But you've provided one example of the geopolitical school of thought that blames U.S. involvement for violence, and believes that -- whether because of malevolence or just blundering -- our presence/involvement inevitably makes things worse. I'm not saying that you hold that belief
generally, but that certainly appears to be the case with the particular opinion you expressed here.
But I do think that is one of the
President's core foreign policy principles -- that things would get better on their own if we just left them alone. Kind of the Jmmy Carer foreign policy on steroids.
And I believe that's part of what has him looking so indecisive/passive right now. When one of your core precepts is that U.S. involvement makes things worse, then how do you respond when our un-involvement/withdrawal/passivity is followed not by a reduction in tensions and conflict, but by massive escalation? Reality has contradicted his worldview. And now when the sentiment seems to be that we should "do something", that sentiment runs up against that long-held belief that "doing something" makes things worse. So, he dithers.
But if you think bombing ISIS and engaging them in armed conflict will solve this problem you're mistaken. You can't win a war against an idea. More and more Muslims will continue to perceive this as a war against Islam, and more and more of them will take up arms against the United States.

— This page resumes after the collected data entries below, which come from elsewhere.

1. Al2InB3P3Sb3 (space group P31m): PBEsol bulk modulus B0 86 GPa
2. W4Mo (space group I4/m), Pb substituting for Mo, 1 in 5: rev-vdW-DF2 mean density of states in a window of roughly ±0.4 eV centred on EF 0.490 states/eV per atom
3. (1 1 0)-oriented Ti2CrCo surface (space group Fm-3m, cubic), 6.3 Å film: vdW-DF-C09 total magnetic moment per atom 0.4 μB per atom
4. Rb3RhCl2F4 (space group C2/m): HLE17 (remark: doubtful) conduction-band effective mass 6.91 m_e
5. Ti2Fe2CoIrIn2 (space group P-4m2, tetragonal): RPA@r2SCAN enthalpy of mixing ΔH_mix from the F-43m end members TiFeIrIn and TiFeCoIn 4.534 meV atom⁻¹
6. HfPdAu2 (space group Pmmn, orthorhombic): r2SCAN+rVV10+SOC mean density of states in a window of roughly ±0.4 eV centred on EF 0.384 states/eV per atom
7. La2Y3LuO9 (space group P3m1, trigonal), point defect V(Y)^{0} (site 3 of 3), 45-atom cell, from the pure elements: r2SCAN E_form 13.7 eV
8. hashemite (BaCrO4), vanadium-for-Cr substitution, 1 in 8: HSE06 a-axis length 9.111 Å, b 5.624 Å, unit-cell parameter c 7.367 Å, average distance from the dopant site to its 4 nearest neighbors 1.704 Å, ΔV_atom/V_atom 0.815 %
9. (0 1 0)-oriented Ba2ThCu2S5 surface (space group C2/m, monoclinic), 6.1 Å film: PBEsol surface energy per unit area 0.9 J/m2
10. (1 0 0)-oriented PdCo2Ge2 surface (space group P4/mbm, tetragonal), 10.2 Å film: r2SCAN (remark: doubtful) surface energy per unit area 1.5 J/m2
11. Ag2Ga2STe3 (space group C2): PBEsol calculated E_gap 0.4 eV
12. Ca2IrO4 (space group Cmmm, orthorhombic), point defect V(O)^{0} (5-fold site), 28-atom cell: MS-B86bl mean density of states in a window of roughly ±0.4 eV centred on EF 0.460 states/eV per atom
13. Ba4PtPdBr2 (space group P2/m, monoclinic): HSE06 mean density of states in a window of roughly ±0.4 eV centred on EF 0.486 states/eV per atom
14. (1 0 0)-oriented FeCo3Pd3 surface (space group Imm2, orthorhombic), 5.3 Å film: LDA total magnetic moment per atom 1.3 μB per atom
15. Li2ZnGeS4 (space group Pc, monoclinic), point defect In(Ge), 1 in 4: r2SCAN calculated widest band gap in the vicinity of the Fermi level 3.003 eV, calculated HOMO-LUMO gap 0.000 eV [experiment: undoped Li2ZnGeS4 (β, monoclinic, Pc): band gap = 3.49 eV]
16. Mn2Al (space group I4/mmm), Re substituting for Mn, 1 in 18: r2SCAN+rVV10 mean density of states in a window of roughly ±0.4 eV centred on EF 0.760 states/eV per atom
17. Rb2YScS4, (11-20) film, about 8 Å thick, with K for the outermost Rb: HSE12 E_vac − E_VBM 5.4 eV
18. Pt5NiCu6 (space group Immm, orthorhombic), point defect V(Pt)^{0} (site 3 of 3), 36-atom cell: r2SCAN mean radial shift ⟨Δr⟩ of the defect's first neighbours (negative if inward) -0.048 Å, maximum change in position of a host atom 0.108 Å
19. RhAgP2O8 (space group C2/m): PBEsol total magnetic moment per atom 0.0 μB per atom
20. (11-20)-oriented In4PSb3 surface (space group R3m, rhombohedral), 11.2 Å film: PBEsol CBM depth below vacuum 4.1 eV
21. Pt8CuAg3Ga4 (space group Immm): SG4 mean density of states in a window of roughly ±0.4 eV centred on EF 0.274 states/eV per atom
22. (1 0 0)-oriented LaPd2Ga2 surface (space group P4/nmm, tetragonal), 6.6 Å film: PBEsol surface energy per unit area 1.2 J/m2
23. Nb2Mn3Rh (space group P63/mmc, hexagonal), point defect Cu(Rh), 1 in 6: r2SCAN mean density of states in a window of roughly ±0.4 eV centred on EF 0.976 states/eV per atom
24. (10-10)-oriented TiNb2Zn6 surface (space group P6/mmm, hexagonal), 12.6 Å film: PBEsol mean density of states in a window of roughly ±0.2 eV centred on EF 0.776 states/eV per atom
25. Nb2CN (space group Imm2, orthorhombic): SOGGA mean density of states in a window of roughly ±0.4 eV centred on EF 0.487 states/eV per atom, enthalpy of mixing ΔH_mix from the P-6m2 end members NbN and NbC -37.73 meV atom⁻¹
26. (3 1 1)-oriented body-centered cubic Au surface, 3.4 Å film: HSE06 (remark: doubtful: it includes the strain energy of another functional's geometry) surface energy per unit area 1.0 J/m2 [experiment: Au (Fm-3m): mean surface energy = 1.41 J/m² (near melting point)]
27. Zr2SSe3 (space group Pmn21), sheet, 4 layers: HSEsol (remark: doubtful) E_vac − E_VBM 6.1 eV
28. Ir2Cu3Al5 (space group C2/m, monoclinic): r2SCAN+D3(BJ) mean density of states in a window of roughly ±0.4 eV centred on EF 0.283 states/eV per atom
29. wolframite InNbO4, point defect Re(Nb), 1 in 4: HSE12s calculated HOMO-LUMO gap 2.080 eV, total magnetic moment per cell 2 μB, maximum spin magnetic moment on a single atom 1.739 μB
30. (1 1 0)-oriented VRu3Si2 surface (space group P4/mmm, tetragonal), 4.1 Å film: r2SCAN mean density of states in a window of roughly ±0.2 eV centred on EF 0.788 states/eV per atom, spin polarization near EF -4.67 %, maximum spin magnetic moment on a single atom 0.118 μB
31. Si2SeS (space group P1, triclinic): r2SCAN+rVV10 harmonic average of the effective mass of holes over crystal directions 0.621 m_e, enthalpy of mixing ΔH_mix from the Cmc21 end members SiSe and SiS 1.210 meV atom⁻¹
32. Mg2Si (space group Fm-3m): MS-PBEl 50th-percentile optical transition energy 3.144 eV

First-principles data

Q: What does r²SCAN give for an O atom (neighbours Ga at 1.91 Å (which has 4 O), In at 2.08 Å (5 O), Zn at 2.19 Å (4 O), In at 2.38 Å (3 O); 2.98 Å from the defect) at an O vacancy holding one H (charge -1; as H on metal; the missing O was bonded to 3 In and 1 Zn; nearest metals In at 2.1 Å, Zn at 2.3 Å, In at 2.5 Å, In at 2.8 Å and Ga at 3.0 Å) in InGaZnO4 in the amorphous phase (remark: not checked against measurements; a learned potential made the glass; it may ionize in a larger cell; metals trap two of the electrons, and in HSE06 such forms are almost never as stable as charge +1; includes a lasting rearrangement of the glass; without the cell's charged background, about 0.2 eV higher per unit of positive charge; with the core hole its sign may differ)?
A: The initial-state O 1s core-level binding energy shift relative to the O average in the defect-free film is 0.74 eV and the O 1s BE shift (initial state only, same atom, defective minus pristine) is 0.72 eV.

Q: What does transition-state theory on r²SCAN+rVV10 give for an isolated Al adatom on single-layer MoS2 (remark: this method missed its lab check on barriers; may depend on the cell and k-mesh)?
A: The adatom hop rate per path along the easy diffusion direction at 25 °C is 2.2e+09 s⁻¹, the adatom hop rate per path along the easy diffusion direction at 100 °C is 1.1e+10 s⁻¹, the adatom hop rate per path along the easy diffusion direction at 250 °C is 6.4e+10 s⁻¹ and the adatom hop rate per path along the easy diffusion direction at 400 °C is 1.7e+11 s⁻¹.

Q: What does rev-vdW-DF2//r²SCAN+rVV10 give for the etch step (*O)SiF3 + HCOOH(g) → *OH + SiF3(OCHO)(g) (HCOOH breaking the last Si-O back bond; once the site has reacted with 2 HF) on OH-terminated amorphous SiO2 (4.1 OH nm⁻²) (at the Si atom initially coordinated to three F at 1.56, 1.57 and 1.57 Å and one O at 1.60 Å, breaking the 1.60 Å bond, 1.45 nm² supercell) (remark: r2SCAN+rVV10 missed its lab check on barriers; a better way to the gas may need less; a higher saddle may lie on the way; one patch of a glass that a learned potential made; one site of one small amorphous model; the saddle covers only a later part of the step; the surface is metastable, as it has a lower form)?
A: The overall barrier height (greatest energy of any state above any preceding one, desorption steps included) is 1.12 eV.

Task: estimate the ωB97M-V//ωB97X-D3(BJ) result for gaseous SnH2(SiMe3) (name: dihydrido(trimethylsilyl)tin) (remark: not checked against measurements).
Answer: IP_ad 6.59 eV

Q: What does CCSD(T) with measured sublimation enthalpies and rev-vdW-DF2's formation energy of the solid give for the reaction MoCl5(g) + 13/2 Si2Cl6(g) → MoSi2(s) + 11 SiCl4(g)?
A: The enthalpy of reaction at 298 K is -7.59 eV.

Q: What does HSE06 on r²SCAN geometries give for an O vacancy holding one H (charge 0; as H on metal; the missing O was bonded to 3 Ga; nearest metals Ga at 1.6 Å, Ga at 1.9 Å, Ga at 2.1 Å, Ga at 3.6 Å and Ga at 3.6 Å) in amorphous Ga-Zn oxide (Ga:Zn = 2:1) (remark: not checked against measurements; a learned potential made the glass; this form is never the stable one in HSE06)?
A: The In, Ga and H hyperfine-induced ESR width (SD of the full spectrum about its centre) is 71.5 mT, the second-moment width √M2 of the full In, Ga and H ESR hyperfine envelope omitting the nucleus with the largest share of M2 is 47.6 mT and the spin participation number divided by the number of atoms in the cell (N ≈ 170) is 0.045.

Q: What does r²SCAN molecular dynamics give for one impact of a neutral 50 eV Ar atom on bare (110) face of W (incident perpendicular to a 0 K slab, targeted 0.1 Å from the uppermost W atom, undeflected path passing 0.10 Å from a top W atom and 1.48 Å from one 2.1 Å below the top) (remark: one trajectory, not a mean)?
A: The final kinetic energy of the remaining atoms after 421 fs is 6.04 eV, the increase in potential energy at the end of the 421 fs run is 11.22 eV and the final energy loss to the surrounding solid through damping after 421 fs is 9.39 eV.

Task: estimate the r²SCAN result for the complex formed by a nitrogen interstitial and bismuth on a lattice site in diamond cubic Si [Fd-3m] (net charge 0 e) (remark: such values missed their lab check; one k-point can split like atoms by about 0.3 eV; the frozen core may make Si's shifts 10 to 20% too large).
Answer: ΔEB(Si 2p) w.r.t. perfect bulk (initial-state approx., 1 atom, 1.0 Å from defect center) 0.38 eV, ΔEB(Si 2p) w.r.t. perfect bulk (initial-state approx., 1 atom, 1.8 Å from defect center) -0.16 eV, initial-state EB(defective) − EB(pristine) for Si 2p, averaged over 2 atoms 2.9 Å from the defect center -0.03 eV, initial-state EB(defective) − EB(pristine) for Si 2p, averaged over 2 atoms 3.4 Å from the defect center -0.17 eV, initial-state EB(defective) − EB(pristine) for Si 2p, averaged over 2 atoms 3.7 Å from the defect center 0.14 eV and ΔEB(Si 2p) w.r.t. perfect bulk (initial-state approx., 1 atom, 3.9 Å from defect center) 0.04 eV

An effective military campaign against ISIS can defeat ISIS. Whether you can defeat "an idea" is fairly irrelevant because you
can win a war against the people who espouse that idea so as to at least limit, and sometimes eliminate, their effectiveness and that idea.
The Cathars and a great many others likely would disagree with you about not being able to win a war against an idea. There are tons of examples throughout history where successful military campaigns have essentially killed an idea. Or at least, prevented those who still believe in that idea from being able to meaningfully affect the rest of the world.
I also reject your aphorism that fighting against radical Islam will simply encourage more people to join it. That's a bootstrapping argument that ignores how ISIS got all that power and influence in the first place in places in which we had no real involvement at all. And I think there's pretty good evidence that ISIS expanded so rapidly in Iraq precisely because it
wasn't being countered by a competent military adversary.
I'm not saying we shouldn't level strikes against ISIS specifically as that is a narrower issue.
Okay, so you agree that we
should level strikes against ISIS? Then where's the disagreement? Because I never said that U.S. military involvement alone was the best course to address the overall problem.
What I am saying is that we should not expect such a military conflict to solve this large-scale problem. We will need to change our foreign policy, drastically, if we really want an end to Islamic extremism targeted towards the United States.
I agree that it may not be a problem that can be resolved
solely through military means, but it also isn't one that can be resolved purely by non-military action either. The primary impetus to solve the larger scale problem is going to have to come from within the larger community of Islam.